Better Generalization with Semantic IDs: A Case Study in Ranking for Recommendations

Anima Singh, Trung Vu, Nikhil Mehta, Raghunandan Keshavan, Maheswaran Sathiamoorthy, Yilin Zheng, Lichan Hong, Lukasz Heldt, Li Wei, Devansh Tandon, Ed H. Chi, Xinyang Yi
Google, Google DeepMind
arXiv (2023)
Recommendation P13N

📝 Paper Summary

Recommendation Systems Representation Learning
The paper replaces random item IDs in ranking models with Semantic IDs—discrete, hierarchical codes derived from content—adapted via SentencePiece tokenization to improve generalization on new items while maintaining memorization.
Core Problem
Randomly hashed item IDs allow efficient memorization but fail to generalize to new or long-tail items, while pure content embeddings often degrade overall ranking quality due to poor memorization.
Why it matters:
  • Industrial recommender systems (e.g., YouTube) deal with billions of dynamic items; pure ID approaches struggle with the 'cold-start' problem for new uploads
  • Replacing IDs with raw content embeddings often causes a drop in quality because dense vectors lack the item-level memorization capacity of discrete ID embedding tables
  • Existing solutions like end-to-end video encoders (VideoRec) are computationally prohibitive (10-50x cost) for latency-sensitive production ranking
Concrete Example: A new video uploaded to YouTube has no interaction history, so a random ID embedding cannot capture its properties.
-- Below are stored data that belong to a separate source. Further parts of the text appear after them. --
Relaxed surfaces of Al2CS (R-3m)

Miller indices refer to the conventional cell with roughly a = 3.4 Å, c = 35.4 Å. A slab's termination, or an adsorbate's site, needn't be the most stable one. Unless it was free, the lattice is the bulk crystal's, which may come from another functional.

A (0001) slab (4 Al, 2 C and 2 S atoms), relaxed in r2SCAN+rVV10:
8
Lattice="3.489 0 0 -1.7445 3.0215 0 0 0 22.348" pbc="T T F"
S 0 0 6.953
Al 1.744 1.007 8.034
C 1.744 1.007 9.954
Al 0 0 10.286
Al 1.744 1.007 12.062
C 0 0 12.394
Al 0 0 14.314
S 1.744 1.007 15.395

A (0001) slab (8 Al, 4 C and 4 S atoms), relaxed in r2SCAN+rVV10 with the first 10 atoms held:
16
Lattice="3.489 0 0 -1.7445 3.0215 0 0 0 33.9993" pbc="T T F"
Al 0 0 10.286
Al 1.744 1.007 12.062
C 0 0 12.392
Al 0 0 14.311
S 1.744 1.007 15.388
S 0 2.014 18.611
Al 0 0 19.688
C 0 0 21.608
Al 0 2.014 21.937
Al 0 0 23.713
S 0 0 6.953
Al 1.744 1.007 8.034
C 1.744 1.007 9.954
C 0 2.014 24.045
Al 0 2.014 25.965
S 0 0 27.046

However, using its raw visual embedding might blur it with thousands of similar videos, losing the specificity needed to rank it precisely for a user.
Key Novelty
Semantic IDs (SIDs) with SentencePiece Adaptation
  • Use a frozen RQ-VAE (Residual-Quantized VAE) to compress content embeddings into a sequence of discrete integers (Semantic IDs) that capture hierarchical concepts
  • Adapt these Semantic ID sequences for ranking models using SentencePiece Model (SPM) tokenization, which learns variable-length sub-word units to hash items effectively, balancing granularity (memorization) and sharing (generalization)
Architecture
Architecture Figure Figure 1
The RQ-VAE (Residual-Quantized Variational AutoEncoder) architecture used to generate Semantic IDs.
Evaluation Highlights
  • Demonstrates that SentencePiece Model (SPM) adaptation outperforms N-gram adaptation for Semantic IDs in industry-scale ranking
  • Qualitatively reported to improve generalization on new and long-tail item slices in YouTube production without sacrificing overall model quality (specific numbers not in provided text)
Breakthrough Assessment
7/10
Offers a practical, compute-efficient strategy for integrating content semantics into large-scale ID-based rankers. Bridges the gap between ID memorization and content generalization.
×